Mumbai: India’s billionaires are braving a slumping rupee to borrow from the international loan markets before the US Federal Reserve resumes interest-rate increases.
Mukesh Ambani’s Reliance Industries Ltd is about to mandate 15 banks for a $1.75 billion loan, people familiar with the matter, who asked not to be identified, said 23 November. Novelis Inc., the US unit of Kumar Mangalam Birla’s flagship Hindalco Industries Ltd, has sounded out banks for a refinancing of about $1.8 billion, separate people familiar said 21 November.

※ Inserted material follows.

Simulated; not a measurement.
{"material": "Re in Co at 450 K", "family": "solutes at the grain boundaries of liners, plugs and other chip metals", "design": {"metal": "Co", "solute": "Re", "kelvin": 450}, "subject": "A solute's segregation to high-angle grain boundaries of a metal", "method": "The DFT code: r²SCAN with PAW at 420 eV and Gaussian smearing of 0.2 eV, extrapolated to none, with spin where the host is Co, and a starting spin on solutes that may keep one. One solute lies in a crystal of 96 to 128 atoms, or at one of three high-angle boundaries in a periodic bicrystal of 80 to 112. The learned potential PET-OMat (or PET-MAD, for Ti, and for O and F in Co, Mo and W) picks up to four sites at each, and DFT relaxes them. The boundaries' widths, the harmonic vibrations and the thermal expansion come from such a potential. White and Coghlan's isotherm combines the sites. Each energy is corrected, from DFT's stress, for the strain that the cell would release if the grain could swell or the boundary widen. The boundary's stiffness is the potential's.", "check_against_measurements": {"summary": "No usable free energy of one solute was found measured in any of these metals, so the checks are on others. On fourteen pairs in Cu, Ni, Al, Pt and Nb, the change between two solutes was 0.28 eV off, against 0.46 for predicting no change, and on ten in Fe it was 0.55 against 0.35, mostly since P and S were 1.1 and 0.7 eV too strong, with nearly every large change in the right direction. The measured values were about 0.6 of ours, so the error grows with the strength. Four pairs in hcp metals were checked, which is too few for a verdict. Ca and Y in Mg (−0.37 and −0.25 eV) were near the −0.32 and −0.27 that we derived from single boundaries' profiles (Mouhib 2024, whose own value from the peak is about −0.16, and Robson 2016). Co and Cr in Zr were too strong by 1.2 and 0.5 eV, against tracer diffusion's −0.07 and 0 (Corvalán Moya 2007), and the cause is unchecked. In an as-grown Ru film, which needn't be at equilibrium, one impurity that segregates in our calculation wasn't enriched at the boundaries (Wang and co-workers). Nothing checks the deepest site or the added volume, and the clean boundaries' energies, which the reports print, failed a check against hot metals, by threefold in W and Mo.", "properties": {"free energy of segregation to the boundaries": {"bar": "unchecked", "least_change_taken_as_resolved": "0.7 eV"}}, "failed": {"a clean boundary's energy": "an error in a change of 0.60 in the logarithm, against a bar of 0.30 and 0.50 for predicting no change"}}, "limits": "Three ordered boundaries stand for a polycrystal's. The sites fill independently, so solutes neither attract nor repel one another, beyond their own images 5 to 10 Å away. Whether the solute would dissolve or precipitate isn't tested. A site is set aside if the boundary rebuilds around it and stays so without the solute. In the small cell one grain can slide about 1 Å towards a solute. Such sites are kept, and their number is rough. A solute with no preference comes out near −0.05 eV, since the sites that are counted can make several monolayers. The boundaries in Ti, hcp Co and Au include twins or other boundaries of low energy, since some that are more general rebuild in the potential. r²SCAN in the DFT code gives hcp Co a fault of −75 mJ/m², against a measured 27 (Korner 1983), and magnetises Pd, which is held nonmagnetic here. The causes are unchecked. A solute with spin starts from one state in each cell, and no lower one is sought. In test cells of non-magnetic metals, of which only Cu's had a grain boundary, other starts lowered none by more than 0.13 eV, except Co in Au (0.7 eV). At the twist boundaries of Ti and hcp Co, the k-mesh lacks some of the cell's symmetry along its long axis, which the DFT code may warn of. The effect wasn't measured.", "values": [{"property": "volume that one dissolved atom adds", "value": 4.129, "unit": "Å³"}, {"property": "free energy of segregation to the boundaries", "value": -0.315, "unit": "eV"}, {"property": "segregation energy at the deepest site that was calculated", "value": -0.618, "unit": "eV"}], "free_energy_of_segregation_eV_by_kelvin": {"400": -0.316, "500": -0.316, "600": -0.318, "700": -0.322, "800": -0.328, "900": -0.335}, "report": "Co is fcc here, with a = 3.514 Å and a bulk modulus of 210 GPa, and is ferromagnetic, with 1.95 µB an atom.\nIn the grain, Re (in place of one Co, 12 neighbours at 2.53 Å and the next at 3.51, +0.3 µB) changes the volume by +4.13 Å³, or +38% of one Co atom's. The learned potential PET-OMat relaxed that cell, and r²SCAN relaxed it further.\nThe energy to move one Re from the grain to each site, without vibrations, so that a negative one attracts it. The learned potential PET-OMat picked and first relaxed these sites, and r²SCAN in the DFT code relaxed them further wherever its forces asked for that. A site's number names a place in that clean boundary, and is the same for every solute in this metal. Its count can take in other sites that are nearly alike.\n  Σ5(210) tilt, clean 1.48 J/m² at 0 K:\n    -0.34 eV, counted as 7.2 sites/nm² (in place of one Co, 0.0 Å from site 3, 12 neighbours at 2.60–2.64 Å and the next at 3.45, +0.4 µB)\n    -0.23 eV, counted as 14.5 sites/nm² (in place of one Co, 0.2 Å from site 2, 11 neighbours at 2.47–2.76 Å and the next at 3.02, +0.5 µB)\n    -0.07 eV, counted as 14.5 sites/nm² (in place of one Co, 0.1 Å from site 4, 12 neighbours at 2.45–2.59 Å and the next at 3.34, +0.2 µB)\n  Σ5(310) tilt,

Dollar-denominated syndicated loans from local borrowers surged 25% to $21.9 billion so far in 2016, on course for a record year, data compiled by Bloomberg show.
Indian companies have been taking advantage of their cheapest overseas borrowing costs in almost a decade, amid rising confidence in the world’s fastest-growing major economy. With the rupee weakening 2.5% this month while sinking to a record low, businesses focused on domestic markets may start to prefer local financing “insulated from currency risks,” according to FirstRand Ltd. But multinational business groups will focus more on global funding costs, the bank said.
“Those corporates raising funds abroad would be more concerned about rising US yields than the rupee’s fall,” said Harihar Krishnamoorthy, Mumbai-based treasurer at the local unit of the South African lender. “They would rush to borrow before dollar yields rise significantly on the back of a resurgent US economy.”
Both Ambani’s Reliance and Birla’s Aditya Birla Group are refinancing overseas debt for the second time in 2016, according to data compiled by Bloomberg. Reliance’s spokesman Tushar Pania didn’t reply to an e-mail seeking comment. Pragnya Ram, a spokeswoman at Aditya Birla, declined to comment.
The rupee’s plunge comes at a time when investor confidence had been growing as policy makers narrowed the current-account deficit, overhauled bankruptcy rules, tamed inflation and built a war chest of foreign-exchange reserves. Average margins for Indian borrowers over the London interbank offered rate, or Libor, are at 198 basis points this year, the lowest since 2007, according to data compiled by Bloomberg.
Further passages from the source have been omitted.